Global imports will tumble nearly 10% in 2009-10, the USDA believes.

Funds to the rescue

So why buy it? The best reason for investors to hold on appears to be that others might come and join them.

And it's easy to see why funds might keep trotting in. Spreading risk has become a touchpoint for fund managers after this decade's equities debacle. That should keep commodities in favour.

Meanwhile, retail investors are getting in on the game too, now that exchange traded funds have put alternative assets in easy reach.

A flow of money into commodities will lift a range of crop cargoes. And wheat, as such an important grain, looks unlikely to miss out.
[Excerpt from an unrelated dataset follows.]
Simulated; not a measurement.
{"formula": "Ba12IrAu6", "space_group": "R-3", "property": "Bader charges", "method": {"name": "r²SCAN, with Bader's analysis of the density", "program": "our DFT code", "known_error": "In our tests on over 100 crystals, our DFT code's and VASP's mean charges of an element differed by 0.01 e in the median, and by about 0.3 e at most, in perchlorates, where our DFT code's match a calculation with all the electrons."}, "notes": ["A Bader charge is not an oxidation state: in a salt it's usually smaller, and in an alloy it also counts how the atoms share the space.", "Our own script averages the atoms' charges, and gives any maximum of the density on a bond between two like atoms of a non-metal or metalloid to those atoms.", "Electrons between the atoms, as in an electride, count as an atom's unless the density has a maximum there.", "The values leave out spin–orbit coupling."], "structure": {"cell": {"a": 14.372, "c": 13.696}, "sites": [["Ba", "18f", 0.0264, 0.2172, 0.3957], ["Ba", "18f", 0.0412, 0.195, 0.8831], ["Ir", "3a", 0, 0, 0], ["Au", "18f", 0.0449, 0.2657, 0.6451]], "relaxed_in": "r²SCAN", "starting_structure": "a calculated one from the Alexandria database"}, "values": {"mean_charges_e": {"Ba": 1.04, "Ir": -2.05, "Au": -1.74}, "mean_basin_volumes_Å3": {"Ba": 37.5, "Ir": 45.5, "Au": 53.6}}, "ground_state": {"method": "r²SCAN", "program": "our DFT code", "energy_above_hull_meV_per_atom": 4, "magnetic_order": "none"}, "run_times": {"this_property": ["Our DFT code, r²SCAN single point with Bader charges (19 atoms, 128 k-points): 41 s on 16 vCPUs (Intel Xeon)."]}}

Indeed, Wednesday's USDA crop report just about said as much, raising price forecasts for wheat on grounds that it will be pulled up by other food commodities. 

Back to the future?

But that will only get wheat so far. The USDA still thinks wheat farmers won't get more than $5.90 a bushel for this year's crop.

What looks necessary to secure a much bigger rise is the return of generous inflation. Such as that in the early 1970s, when wheat prices near-quintupled in less than two years as investors sought assets likely to keep abreast of price rises.

Such conditions don't appear currently to be on the radar, although expectations of deflation have certainly weakened.

But wheat investors might see some benefit if oil prices keep rising, and Western countries fluff the removal of emergency economic stimuli - the kind of factors which will put  accelerating price rises could be back on the agenda.